New Delhi: India will likely miss its fiscal deficit target of 3.3% that was set earlier this year in the union budget, well-known economist Bibek Debroy told The Wire in a recent interview.
Debroy, who also serves as the chairman of the Prime Minister’s Economic Advisory Council (EAC-PM), also hinted that that “sooner or later” the Centre would have no choice but to reduce income tax rates in the country.
“I don’t know what the figure will be, but the target (of 3.3%) will be difficult to reach,” Debroy said, in what is perhaps the first official acknowledgement that the Narendra Modi government is struggling to prop up revenue collections even as it comes up with supply-side solutions like corporate tax cuts.
While the EAC-PM chairman declined to elaborate on what the eventual fiscal deficit target may end up, he said since the rate of growth was less than what was forecast in the budget, it was inevitable that the fiscal deficit would rise.
On the issue of cuts in personal income tax rates following the corporate tax reduction, Debroy noted that it would happen but did not provide a timeline.
“Now that the corporate tax has come down, it is certain that the government or the finance minister will sooner or later reduce the income tax rate also,” he said, adding that if this were to happen, there should be no exemptions and that direct taxes will “have an element of progressiveness about them”.
GST and growth debate
The prime minister’s adviser also added to the growing chorus around implementation problems in the GST regime.
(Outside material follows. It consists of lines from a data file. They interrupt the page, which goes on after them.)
{"formula": "Sn0.64Zn0.22Ge0.14O1.78 glass", "xc": "r²SCAN+rVV10", "remark": "a learned potential made the glass", "gravimetric density [g/cc]": 6.204, "E-modulus [GPa]": 111, "average cation CN": 5.46, "mean bond length [Å]": 2.029, "E_form [eV/atom]": -1.71}
{"formula": "Te0.41Ge0.27Se0.22Sb0.1 glass", "xc": "r²SCAN with HSE06's shift", "remark": "a learned potential made the glass; this method failed a lab check: Tauc gap, between like materials", "theoretical Tauc gap [eV]": 0.753}
{"formula": "ZnGaInOx glass (Zn:Ga:In = 60:28:12)", "xc": "r²SCAN+rVV10", "remark": "a learned potential made the glass", "gravimetric density [g/cc]": 5.648, "E-modulus [GPa]": 94.5, "average cation CN": 4.44, "mean bond length [Å]": 1.982, "E_form [eV/atom]": -1.72}
{"formula": "silicon zirconium oxynitride glass (Zr/(Si+Zr) = 0.1, N/(N+O) = 0.76)", "xc": "r2SCAN", "remark": "a learned potential made the glass", "low-frequency dielectric constant": 9.35}
{"formula": "amorphous Si50P26B24 oxide", "xc": "r²SCAN+rVV10", "remark": "a learned potential made the glass", "gravimetric density [g/cc]": 2.259, "E-modulus [GPa]": 53.8, "average cation CN": 3.82, "mean bond length [Å]": 1.550, "E_form [eV/atom]": -2.66}
{"formula": "silicon-nitrogen-hydrogen glass (46 at.% Si, 33 at.% N and 21 at.% H, 2.543 g/cc)", "xc": "r²SCAN+rVV10", "remark": "a learned potential made the glass", "E-modulus [GPa]": 151, "mean bond length [Å]": 1.893, "E_form [eV/atom]": -0.525, "P [GPa]": 1.9}
{"formula": "Se0.55Ge0.38As0.07 glass", "xc": "r²SCAN with HSE06's shift", "remark": "a learned potential made the glass; this method failed a lab check: Tauc gap, between like materials", "theoretical Tauc gap [eV]": 1.17}
{"formula": "InSnZnOx glass (In:Sn:Zn = 60:21:19)", "xc": "r2SCAN", "remark": "a learned potential made the glass", "low-frequency dielectric constant": 15.2}
{"formula": "amorphous Al36Hf24Ti22Ta18 oxide", "xc": "r²SCAN+rVV10", "remark": "a learned potential made the glass", "gravimetric density [g/cc]": 6.062, "E-modulus [GPa]": 130, "average cation CN": 5.49, "mean bond length [Å]": 1.959, "E_form [eV/atom]": -3.31}
{"formula": "Hf0.88Al0.12O1.94 glass", "xc": "r²SCAN+rVV10", "remark": "a learned potential made the glass", "gravimetric density [g/cc]": 9.084, "E-modulus [GPa]": 157, "average cation CN": 6.32, "mean bond length [Å]": 2.089, "E_form [eV/atom]": -3.68}
{"formula": "silicon aluminum calcium oxynitride glass (Al/(Si+Al+Ca) = 0.25, Ca/(Si+Al+Ca) = 0.12, N/(N+O) = 0.36)", "xc": "r²SCAN with HSE06's shift", "remark": "a learned potential made the glass", "theoretical Tauc gap [eV]": 5.30, "refractive index n at λ = 633 nm": 1.747}
{"formula": "Al0.54B0.25Si0.16Sr0.05O1.56 glass", "xc": "r²SCAN+rVV10", "remark": "a learned potential made the glass", "gravimetric density [g/cc]": 2.750, "E-modulus [GPa]": 91.0, "average cation CN": 4.20, "mean bond length [Å]": 1.767, "E_form [eV/atom]": -3.01}
{"formula": "Te0.87Ge0.13 glass", "xc": "r2SCAN", "remark": "a learned potential made the glass", "low-frequency dielectric constant": 31.6}
{"formula": "Si0.46Mg0.22Al0.17Zr0.15O1.7 glass", "xc": "r²SCAN+rVV10", "remark": "a learned potential made the glass", "gravimetric density [g/cc]": 3.085, "E-modulus [GPa]": 90.4, "average cation CN": 4.56, "mean bond length [Å]": 1.845, "E_form [eV/atom]": -3.10}
{"formula": "Al0.68B0.11Ge0.11Y0.1O1.56 glass", "xc": "r²SCAN with HSE06's shift", "remark": "a learned potential made the glass", "theoretical Tauc gap [eV]": 5.47, "refractive index n at λ = 633 nm": 1.714}
{"formula": "amorphous Pb19Al15La15Te51 oxide", "xc": "r²SCAN+rVV10", "remark": "a learned potential made the glass", "gravimetric density [g/cc]": 5.901, "E-modulus [GPa]": 45.6, "average cation CN": 4.76, "mean bond length [Å]": 2.180, "E_form [eV/atom]": -1.85}
{"formula": "Si0.51Ba0.35B0.14O1.58 glass", "xc": "r2SCAN", "remark": "a learned potential made the glass", "low-frequency dielectric constant": 8.81}
{"formula": "amorphous Si50Al25P25 oxide", "xc": "r2SCAN", "remark": "a learned potential made the glass", "low-frequency dielectric constant": 4.50}
{"formula": "Si0.68B0.32O1.84 glass", "xc": "r²SCAN with HSE06's shift", "remark": "a learned potential made the glass", "theoretical Tauc gap [eV]": 8.26, "refractive index n at λ = 633 nm": 1.459}
{"formula": "Bi0.65W0.35O2.02 glass", "xc": "r²SCAN with HSE06's shift", "remark": "a learned potential made the glass", "theoretical Tauc gap [eV]": 3.46, "refractive index n at λ = 633 nm": 2.111}
{"formula": "Ge0.36Si0.29Se0.28S0.07 glass", "xc": "r²SCAN+rVV10", "remark": "a learned potential made the glass", "gravimetric density [g/cc]": 3.959, "E-modulus [GPa]": 51.4, "mean coordination number ⟨r⟩": 3.29, "mean bond length [Å]": 2.389, "E_form [eV/atom]": -0.0839}
{"formula": "amorphous Zn36In24Sn22Mg18 oxide", "xc": "r2SCAN", "remark": "a learned potential made the glass", "low-frequency dielectric constant": 13.9}
{"formula": "amorphous Al59Zr26Y10La5 oxynitride with 46% N", "xc": "r²SCAN+rVV10", "remark": "a learned potential made the glass", "gravimetric density [g/cc]": 4.271, "E-modulus [GPa]": 143, "average cation CN": 4.83, "mean bond length [Å]": 2.042, "E_form [eV/atom]": -2.48}
{"formula": "La0.52Hf0.26Ta0.22O1.85 glass", "xc": "r2SCAN", "remark": "a learned potential made the glass", "low-frequency dielectric constant": 21.3}
{"formula": "amorphous Al51Si49 oxide", "xc": "r2SCAN", "remark": "a learned potential made the glass", "E_form [eV/atom]": -3.004}
{"formula": "W-Zr glass (40 at.% Zr, balance W)", "xc": "r2SCAN", "remark": "a learned potential made the glass", "gravimetric density [g/cc]": 12.79, "mean coordination number ⟨r⟩": 12.7, "mean bond length [Å]": 3.018, "E_form [eV/atom]": 0.264}
{"formula": "Se0.81As0.19 glass", "xc": "HSE06", "remark": "a learned potential made the glass", "theoretical electronic gap not counting tail states [eV]": 2.14}
{"formula": "ZnInSnOx glass (Zn:In:Sn = 70:17:13)", "xc": "r2SCAN", "remark": "a learned potential made the glass", "low-frequency dielectric constant": 13.5}
{"formula": "Se0.41Te0.28Sb0.19Ge0.12 glass", "xc": "r²SCAN with HSE06's shift", "remark": "a learned potential made the glass; this method failed a lab check: Tauc gap, between like materials", "theoretical Tauc gap [eV]": 1.12}
{"formula": "zirconium hafnium oxynitride glass (Hf/(Zr+Hf) = 0.43, N/(N+O) = 0.5)", "xc": "r²SCAN+rVV10", "remark": "a learned potential made the glass", "gravimetric density [g/cc]": 7.518, "E-modulus [GPa]": 158, "average cation CN": 5.96, "mean bond length [Å]": 2.154, "E_form [eV/atom]": -2.64}
{"formula": "Te0.566Ge0.18As0.13Se0.124 glass", "xc": "r²SCAN+D3", "remark": "a learned potential made the glass", "E_form [eV/atom]": 0.0356}
{"formula": "amorphous Si72B28 oxynitride with 24% N", "xc": "r2SCAN", "remark": "a learned potential made the glass", "low-frequency dielectric constant": 4.15}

Calculated properties

According to hybrid DFT (HSE06), hexagonal La₂ZnAgGe₂ (P6̄m2) has a calculated energy gap of 0.0 eV. According to r2SCAN+D3(BJ), trigonal CsMgSbBr₆ (P312) (at p = 3 GPa) has a calculated energy gap of 2.8 eV. At the hybrid DFT (HSE06) level, CdHg3Se2Te2 (Cmm2) (on the lattice of MgHg3Se2Te2) shows a calculated energy gap of 0.2 eV. According to DD-RSH-CAM, tetragonal InGe₂NbO₈ (I4̄m2) has a calculated energy gap of 5.9 eV. At the HSE06+D3(BJ) level, trigonal HfZrSe₂Te₂ (P3̄m1) (-1% (0001) biaxial strain) shows a mean atomic volume of 25 Å³ per atom. At the DFT (PBEsol) level, rhombohedral Ba₂CuO₂F (R3̄m) (+1% (0001) biaxial strain) shows a mean atomic volume of 21 Å³ per atom. At the DFT (LDA) level, orthorhombic In₃GaSbAs₃ (Amm2) shows a mean atomic volume of 28 Å³ per atom. At the HISS level, tetragonal RhPdZnAl (P4mm) (at p = 3 GPa) (remark: without LO-TO splitting) shows a highest optical phonon frequency at Γ of 351 cm-1. At the DFT (LDA) level, tetragonal Ti₂N₂O (I4/mmm) shows a bulk elastic modulus of 190 GPa. According to hybrid DFT (HSE06), trigonal In₂Al₄N₃As₃ (P3m1) has an elastic modulus C33 of 211.4 GPa, an elastic modulus C44 of 34.41 GPa, an isotropic Poisson ratio (VRH) of 0.331, a polycrystalline longitudinal elastic wave velocity vl of 5.606 km s⁻¹, a polycrystalline shear wave velocity of 2.816 km s⁻¹ and a ΘD (elastic) of 360.7 K. At the DFT (r2SCAN) level, trigonal CsScBiH (P3m1) (remark: doubtful) shows a mh* (harmonic average over directions) of 2.248 m₀. According to MACE-MPA-0 (machine-learned potential), rhombohedral Zn₃InGaS₆ (R3m) (remark: without LO-TO splitting) has a highest optical phonon frequency at Γ of 366 cm-1. At the DFT (LDA) level, trigonal Pd₉Cd₂In (P3̄m1) (remark: doubtful: it includes the strain energy of another functional's geometry) shows an E_form of -0.3 eV/atom. According to DFT (PBEsol), orthorhombic HfZrTi₂N₄ (Cmmm) has a ΘD (elastic) of 700.4 K. At the DFT (r2SCAN) level, Ca2LaNbO6 (C2/m) shows an average distance between Ca and its 5 nearest neighbours of 2.381 angstrom. At the DFT (PBEsol) level, monoclinic BeInAlSe₂S₂ (C2) shows an E_form of -0.8 eV/atom. At the r2SCAN+rVV10 level, AlB2-type manganese diboride (P6/mmm) shows a net spin moment of 0.0 μ_B/atom. In the lab, it shows a saturation moment per atom of 0.19 μB (per Mn atom, corrected for Mn3B4 impurity). According to MACE-MPA-0 (machine-learned potential), monoclinic MnWPt₁₀ (C2/m) (remark: not the ground state) has a Voigt–Reuss–Hill shear modulus of 82.90 GPa, a VRH Young's modulus of 224.2 GPa, a frequency of the highest optical mode at Γ in the computed cell of 197.7 cm-1, a ΔE_mix vs. Cmmm WPt₅ and Cmmm MnPt₅ of -11.46 meV per atom, an isotropic Poisson ratio (VRH) of 0.352 and a polycrystalline longitudinal elastic wave velocity vl of 4.310 km s⁻¹. At the HSE03 level, trigonal NiCo₂Si₂ (P3m1) (at the lattice parameters of NiCo₂Ge₂) shows a density of states within about 0.2 eV of the Fermi energy of 0.314 states/eV per atom. At the DFT (r2SCAN) level, orthorhombic MgSiN2 (Pna21) (+0.8% biaxial strain in the (001) plane) shows a static relative permittivity of 8. As measured, unstrained MgSiN2 (Pna21) has a static permittivity of 9.5 (powder). According to rVV10, trigonal Hf₃TeSe₅ (P31m) has a mean atomic volume of 27 Å³ per atom. According to DFT (PBEsol), cubic Sc₃InN₄ (P4̄3m) has a frequency of the highest optical mode at Γ in the computed cell of 614.5 cm-1 and a ΔE_mix vs. F4̄3m InN and F4̄3m ScN of 0.979 meV per atom. At the DFT (PBEsol) level, rhombohedral Nb₂Mo₃ (R3̄m) (at p = 2 GPa) shows a density of states within about 0.2 eV of the Fermi energy of 0.576 states/eV per atom. At the DFT (PBEsol) level, orthorhombic TaW₂MoSi₈ (Cmmm) shows a ΘD (elastic) of 616.2 K. At the MS-PBEl level, orthorhombic PtAu₂Cu (Cmmm) shows a mean atomic volume of 15 Å³ per atom. At the SCAN+rVV10 level, trigonal CuHfN₂ (P3m1) shows an E_form of -0.8 eV/atom. At the r2SCAN+SOC level, orthorhombic Ga₃PAs₂ (Cmc2₁) (at the lattice parameters of Al₃PAs₂) shows a calculated smallest direct gap of 1.160 eV. At the DFT (r2SCAN) level, hexagonal Hf₂TiN (P6₃/mmc) shows a wavenumber of the lowest-lying optical phonon at the Brillouin zone centre (negative if imaginary) of 42.27 cm-1. At the PET-OMat-S (machine-learned potential) level, tetragonal Ni₄ZnAl₃ (P4/mmm) shows a Voigt–Reuss–Hill shear modulus of 59.06 GPa, a VRH Young's modulus of 157.2 GPa, an elastic modulus C11 of 185.6 GPa, an elastic modulus C12 of 140.3 GPa, an elastic modulus C13 of 141.0 GPa and an elastic modulus C33 of 178.9 GPa. At the DFT (PBEsol) level, HgSe (Pmmn) shows a mean atomic volume of 31 Å³ per atom. As measured, HgSe (F-43m) has a volume of 28.07 Å³/atom (diffraction). According to PET-MAD-S 1.6 (machine-learned potential), trigonal V₄Ga₂CN (P3̄m1) (remark: without LO-TO splitting) has a highest optical phonon frequency at Γ of 711 cm-1. At the hybrid DFT (HSE06) level, orthorhombic Sr₂CdSb₂ (Cmc2₁) shows a mean atomic volume of 34 Å³ per atom.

Finance minister Nirmala Sitharaman recently reacted defensively in a press conference, wherein she noted that it was impossible to just “damn GST now” as it was the law of the country.
Debroy said that apart from flagging international growth, GST was perhaps one of the major domestic factors that affected India’s slowdown.
“GST, I think, did contribute to a growth slowdown… and still is (contributing),” he said, but added quickly that it was difficult to statistically say how much it knocked off growth in percentage terms.
Nevertheless, it was clear to him, that the way it was implemented had been a significant cause behind the slowdown.
In the interview, Debroy also referred to his previous writing earlier this year on the need to abolish the 0% and 28% GST rates and push for reform where an eventual three-rate structure could be settled upon.
The senior economist also added his two cents to the debate over what growth India should expect in FY’20. In the last two months, a number of institutions, including the Reserve Bank of India, have sharply cut their forecast.
When he was asked if this meant he did not agree with NITI Aayog vice-chairman Rajiv Kumar’s claim that growth in the second half of this year would be higher than 7.5% – meaning that FY’20 growth would be at an estimated 6.5% – Debroy said that this question should be put to Kumar and refused to answer.